Ok, so I just discovered it’s been close to five months since I did a post on the series I was reviewing. Oops.

The next book in the series is Shadow of a Dark Queen. It jumps several years into the future. Prince Nicky is all grown up and an admiral in the Royal Navy – we don’t see much of him. We now go to characters not at all related to the Kingdom’s royal family.

Erik VonDarkmoor is the bastard son of the Duke of Darkmoor. He’s somewhere around 16 to 20 years old, and is unofficially a blacksmith’s apprentice. Unofficially because he mother will not allow the local blacksmith to send a notice to the guild and allow him to name Erik as his apprentice. In practice, Erik is a very good blacksmith, and very good with the animals a blacksmith comes in contact with – horses mostly.

Erik’s mother is a very bitter woman, which makes Erik’s childhood unhappy. In her youth she was a great beauty, and she tells a story that the Duke of Darkmoor was so taken with her beauty that he actually married her, but because a powerful noble can’t get married without the King’s permission the marriage was annulled. The Duke was married to a very powerfully connected noble, and the Duke never acknowledged Erik as his son. If he had, Erik’s mother continually tells him, Erik would be the Duke’s heir, because he was firstborn. Although the Duke has not acknowledged Erik, he has not denied him either.
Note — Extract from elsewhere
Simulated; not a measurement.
{"fragment": "CH2CO", "formula": "C2H2O", "face": "δ-Ni₂Si(100)", "about": "Part of a network of reactions for the thermal atomic layer deposition of Ni2Si on itself. The slab was cut from the crystal at rev-vdW-DF2's lattice (a = 5.016, b = 3.715, c = 7.040 Å), and is 6.9 Å thick, with its lowest 44% of atoms held and Ni outermost. In rev-vdW-DF2 it had the lowest surface energy, by only 1 to 3%, of 57 endings of 9 low-index faces that aren't polar, each in its smallest cell, at chemical potentials midway between those of the film's equilibria with its two neighbouring solids. In rev-vdW-DF2's tests of this slab with Cl, CO and an adatom, a finer k-mesh than the energies' moved an energy of adsorption by up to 0.007 eV (0.5%), a wider cell (where the site was the same) by 0.009 eV (0.7%), and more held layers by 0.07 eV (5.0%), where the percentages are of those energies' mean size. The film is taken to be this form of the crystal, though it may grow in another, or be amorphous.", "method": "Plane-wave PAW DFT. rev-vdW-DF2 made the structures and vibrations, from starts that learned potentials proposed, and r²SCAN+rVV10, optB88-vdW and RPBE are single points on those structures. optB88-vdW is close kin to rev-vdW-DF2, so their agreement shows little, and RPBE has no dispersion, so it binds large fragments too weakly. A star marks what is adsorbed. Each fragment is alone in its cell on a clean face, where a film that grows is crowded and rough. Energies are electronic, with no zero-point energy unless they say so. The slab is Ni48Si24, with its lowest 32 atoms held, in a cell of 1.05 nm² by 22.5 Å, with a dipole correction. Its k-mesh is 2×2 shifted for structures and 3×3 for energies, which are extrapolated from a Gaussian smearing of 0.2 eV. Each energy had a search for lower electronic states. rev-vdW-DF2's also tested for a magnet, and the other methods have spin only where it found one. Free molecules and solids were relaxed in rev-vdW-DF2 too, in cells and meshes of their own, and each method has one cutoff for them and the slab. Atoms count as bonded within 1.22 times the sum of their covalent radii plus 0.1 Å, and hollows of different stacking aren't told apart.", "search": "The learned potential PET-MAD relaxed 112 starts, which were made by docking it at random sites. It then tried 64 changes to the lowest. Another learned potential relaxed 144 more starts. DFT relaxed 5 of the proposed structures.", "known_errors": ["Against 9 binding energies of H, O and small molecules on Ru, Rh and Ir, derived from measurements, the mean absolute error was 0.33 eV (29% of the mean size) in rev-vdW-DF2, 0.49 (43%) in r²SCAN+rVV10, 0.33 (29%) in optB88-vdW and 0.29 (25%) in RPBE. In rev-vdW-DF2, all of them were too strong. RPBE's error is mostly that of NH₃ and two alkanes, which it binds too weakly or not at all. In rev-vdW-DF2, 7 differences between them of over 0.2 eV (0.61 on average) were 25% off, and 100% had the right sign. So rev-vdW-DF2 missed our pass mark (0.2 eV and 25%, with differences under 50% off and 85% right in sign). Trends between faces are barely tested. No measured case had a halogen, a precursor or a large ligand, or was on Mo or a compound.", "A random 75 early fragments were searched again, about three times as hard and from another seed. In rev-vdW-DF2 that found a state over 0.1 eV lower (3% of a mean formation energy) in 6 of them, by at most 0.8 eV. The larger ones among them had had about 50 to 65 starts on PET-MAD, where later ones have 112."], "adsorption_energy_eV": {"reaction": "CH2CO(g) → CH2CO*", "rev-vdW-DF2": -1.41, "r²SCAN+rVV10": -1.65, "optB88-vdW": -1.34, "RPBE": -0.68, "range": "0.97 eV, 76% of their mean size (0.31 eV without RPBE)", "signs": "agree"}, "formation_energy_eV": {"reaction": "2 CH4(g) + H2O(g) → CH2CO* + 4 H2(g)", "rev-vdW-DF2": 2.45, "r²SCAN+rVV10": 2.64, "optB88-vdW": 2.44, "RPBE": 3.28, "range": "0.84 eV, 31% of their mean size (0.20 eV without RPBE)", "signs": "agree"}, "desorption": {"about": "Whole, by detailed balance with an ideal gas, assuming that every collision sticks with no barrier, on 15 sites a nm². It may react sooner. The adsorbate's atoms vibrate harmonically on a rigid slab, with imaginary modes and those under 50 cm⁻¹ raised to that, which understates the entropy of what is loosely bound.", "°C": [200, 300, 400], "rev-vdW-DF2_zero_point_change_on_adsorbing_eV": 0.06, "free_energy_of_adsorption_at_10_Pa_eV": {"rev-vdW-DF2": [-0.1, 0.16, 0.42], "r²SCAN+rVV10": [-0.34, -0.08, 0.18], "optB88-vdW": [-0.03, 0.23, 0.49], "RPBE": [0.63, 0.89, 1.15]}, "log10_rate_constant_per_s": {"rev-vdW-DF2": [3.0, 5.5, 7.2], "r²SCAN+rVV10": [0.5, 3.4, 5.4], "optB88-vdW": [3.8, 6.1, 7.7], "RPBE": [10.8, 11.9, 12.6], "range": [10.3, 8.5, 7.2], "range_without_RPBE": [3.3, 2.7, 2.3]}}, "in_rev-vdW-DF2": {"bonded": "C to 1 Ni (×2); O to 1 Ni", "bonds_to_the_slab_Å": {"C1–Ni(s)": [2.03], "C4–Ni(s)": [1.88], "O5–Ni(s)": [2.04]}, "own_bonds_Å": {"C1–H2": 1.09, "C1–H3": 1.09, "C1–C4": 1.39, "C4–O5": 1.22}, "bader_charge_e": -0.27, "bader_charges_e": {"C1": -0.08, "H2": 0.08, "H3": 0.08, "C4": 0.74, "O5": -1.09}, "work_function_eV": {"clean": 4.95, "with_it": 4.68}, "d_band_centre_of_the_bonded_atoms_when_clean_eV": -1.33, "largest_move_of_a_slab_atom_Å": 0.33, "wavenumbers_cm-1": "95 117 179 293 313 377 561 590 757 903 985 1352 1732 3013 3098", "poses_and_their_eV_above_it_on_the_structures_mesh": [["C to 1 Ni (×2); O to 1 Ni", 0.0], ["C to 1 Ni (×2); O to 1 Si", 0.04], ["C to 2 Ni; C to 1 Ni", 0.13], ["C to 1 Ni (×2); O to 1 Ni", 0.13], ["C to 1 Ni; C to 1 Ni and 1 Si; O to 1 Ni and 1 Si", 0.22]], "structure_Å": "C1 0.00 0.00 2.15; H2 -0.32 -0.97 2.54; H3 0.92 0.42 2.57; C4 -0.95 0.86 1.61; O5 -1.85 1.67 1.77; Ni(s) -0.08 0.10 0.12; Ni(s) -2.61 2.50 0.06"}, "run_times": ["a search for a fragment's poses with the learned potential PET-MAD (77 atoms): 519 s on 16 vCPUs (Intel Xeon).", "relaxations with a learned potential, and not DFT (77 atoms): 19 s on one shared H100.", "rev-vdW-DF2 relaxation of a slab, 6 runs (72 to 77 atoms): 23 to 161 s each on 16 vCPUs (AMD EPYC, Intel Xeon).", "rev-vdW-DF2 single point on a slab, with a search for lower electronic states, 4 runs (72 to 77 atoms): 21 to 906 s each on 16 vCPUs (AMD EPYC, Intel Xeon).", "r²SCAN+rVV10 single point on a slab, with a search for lower electronic states, 2 runs (72 to 77 atoms): 89 to 429 s each on 16 vCPUs (AMD EPYC, Intel Xeon).", "optB88-vdW single point on a slab, with a search for lower electronic states, 2 runs (72 to 77 atoms): 32 to 93 s each on 16 vCPUs (AMD EPYC, Intel Xeon).", "RPBE single point on a slab, with a search for lower electronic states, 2 runs (72 to 77 atoms): 26 to 43 s each on 16 vCPUs (AMD EPYC).", "rev-vdW-DF2 force constants of an adsorbate by finite differences in the DFT code (77 atoms): 314 s on 16 vCPUs (AMD EPYC)."]}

This little bit of legal limbo lets Erik claim the last name VonDarkmoor.

When it is announced that the Duke will be visiting Erik’s home village, the Duke arrives with his wife and legitimate sons. The oldest is intent on causing trouble for Erik, and the youngest is not able to stop him. When the older son sexually assaults a girl Erik loves as his sister, Erik ends up killing him with the help of his best friend, Roo Avery.
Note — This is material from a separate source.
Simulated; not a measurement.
{"formula": "C4H6N4O4", "space_group": "P-1", "property": "orbital make-up of the electronic states", "method": {"name": "r²SCAN+rVV10, with Löwdin's projections of the states", "program": "our DFT code", "known_error": "In our tests on 61 crystals, our DFT code and VASP agreed within 0.05 eV on a centre and 1 point on a share nine times in ten, but another choice of orbitals often changes a share by 10 to 60% of itself, and typically moves a centre by 0.1 eV, or by 0.3 for an early metal's d and 0.7 for a metal's p."}, "notes": ["Our DFT code projects the states on free atoms' orbitals, made orthogonal by Löwdin's method, and our own script averages over energy, so counts and shares are approximate.", "A shell's centre is the mean energy of the middle 80% of its filled states, over all its element's atoms, and its marks are the means around their 10% and 90% points. Its count includes its share of the bonds, so a formally empty shell has one too.", "Energies are from the valence-band top, and states are counted down to −12 eV. A shell may have gaps between its marks, so its centre is a mean and needn't be a level. Weight in a distant band can pull a mark far out, and the centre too.", "The shares of the highest filled and the lowest empty state are means over any states that are degenerate with them. Those within 0.3 eV can differ, since a flatter band nearby can outweigh that state.", "The rest of the states lies in shells that aren't named, such as most elements' outer s, or in no orbital, as between the atoms.", "The remaining notes are on the crystal's structure and ground state.", "In a crystal of molecules, the gap in r²SCAN+rVV10 was typically 35 to 45% narrower than by G₀W₀ in our tests."], "caution": "Some of these results are doubtful; see the notes after them.", "structure": {"cell": {"a": 6.184, "b": 6.67, "c": 9.141, "alpha": 72.89, "beta": 72.64, "gamma": 71.87}, "sites": [["C", "2i", 0.2301, 0.1251, 0.0637], ["C", "2i", 0.2352, 0.013, 0.2136], ["C", "2i", 0.2514, 0.1227, 0.3193], ["C", "2i", 0.2545, 0.4497, 0.1133], ["H", "2i", 0.2182, 0.0531, 0.9756], ["H", "2i", 0.2272, 0.8462, 0.2504], ["H", "2i", 0.2468, 0.4161, 0.9005], ["H", "2i", 0.2504, 0.8747, 0.5097], ["H", "2i", 0.2578, 0.1195, 0.5422], ["H", "2i", 0.2708, 0.4159, 0.341], ["O", "2i", 0.2447, 0.568, 0.4829], ["O", "2i", 0.2615, 0.5919, 0.7097], ["O", "2i", 0.2581, 0.2838, 0.6769], ["O", "2i", 0.2581, 0.6401, 0.0709], ["N", "2i", 0.2397, 0.3344, 0.016], ["N", "2i", 0.2555, 0.4791, 0.6234], ["N", "2i", 0.2546, 0.0326, 0.4679], ["N", "2i", 0.2627, 0.3327, 0.2647]], "relaxed_in": "r²SCAN+rVV10", "starting_structure": "a measured one from the Crystallography Open Database"}, "values": {"filled_shells": {"C 2p": {"electrons_per_atom": 2.3, "centre_eV": -5.66, "lower_mark_eV": -9.5, "upper_mark_eV": -1.6}, "H 1s": {"electrons_per_atom": 0.5, "centre_eV": -7.09, "lower_mark_eV": -10.2, "upper_mark_eV": -4.5}, "O 2p": {"electrons_per_atom": 4.5, "centre_eV": -3.28, "lower_mark_eV": -8.3, "upper_mark_eV": -0.9}, "N 2p": {"electrons_per_atom": 3.2, "centre_eV": -6.28, "lower_mark_eV": -10.2, "upper_mark_eV": -1.1}}, "shares_within_0.3_eV_of_the_valence_band_top_percent": {"C 2p": 43, "N 2p": 38, "O 2p": 18, "the rest": 1}, "shares_within_0.3_eV_of_the_conduction_band_bottom_percent": {"C 2p": 44, "N 2p": 32, "O 2p": 18, "the rest": 6}, "shares_of_the_highest_filled_state_percent": {"C 2p": 48, "N 2p": 38, "O 2p": 13, "the rest": 1}, "shares_of_the_lowest_empty_state_percent": {"C 2p": 57, "N 2p": 30, "O 2p": 8, "the rest": 5}}, "ground_state": {"method": "r²SCAN+rVV10", "program": "our DFT code", "energy_above_hull_meV_per_atom": 304, "magnetic_order": "none"}, "notes_on_the_results": {"notes": ["What a shell has below the lowest energy that is counted, as in the 2s bands of N, O and F, is left out, so its count can be short. That limit may run through a band here, so the marks and centres of H 1s and N 2p may depend on it.", "The remaining notes are on the crystal's structure and ground state.", "Its volume ends 7% smaller than in the measured structure from which it began. The calculation leaves out thermal and zero-point expansion.", "Another structure of this formula, in space group R-3, made of separate C₂HO₄ and C₂H₅N₄ groups, lies 167 meV per atom below the crystal."]}, "run_times": {"this_property": ["Our DFT code, r²SCAN+rVV10 single point with density of states (36 atoms, 60 k-points, 630-point k-mesh for the density of states): 2.5 min on 16 vCPUs (Intel Xeon)."]}}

Erik and Roo run away, hoping to travel beyond the reach of the Duchess of Darkmoor’s agents. They are captured, taken before both Prince Nicky (who is acting as regent) and a strange woman who stares intently at them, and ultimately judged guilty of murder and sentenced to hang.

Though they are put on the scaffold, the local militia leader Sergeant Bobby arranges for Erik, Roo, and other captives to go through a mock hanging – dropping the trapdoors under them but not hanging them. They are informed they are all dead men, but the Crown has a better use for them in a specially formed military. As dead men, Bobby can kill them at any time, for whatever he wants, for any infraction.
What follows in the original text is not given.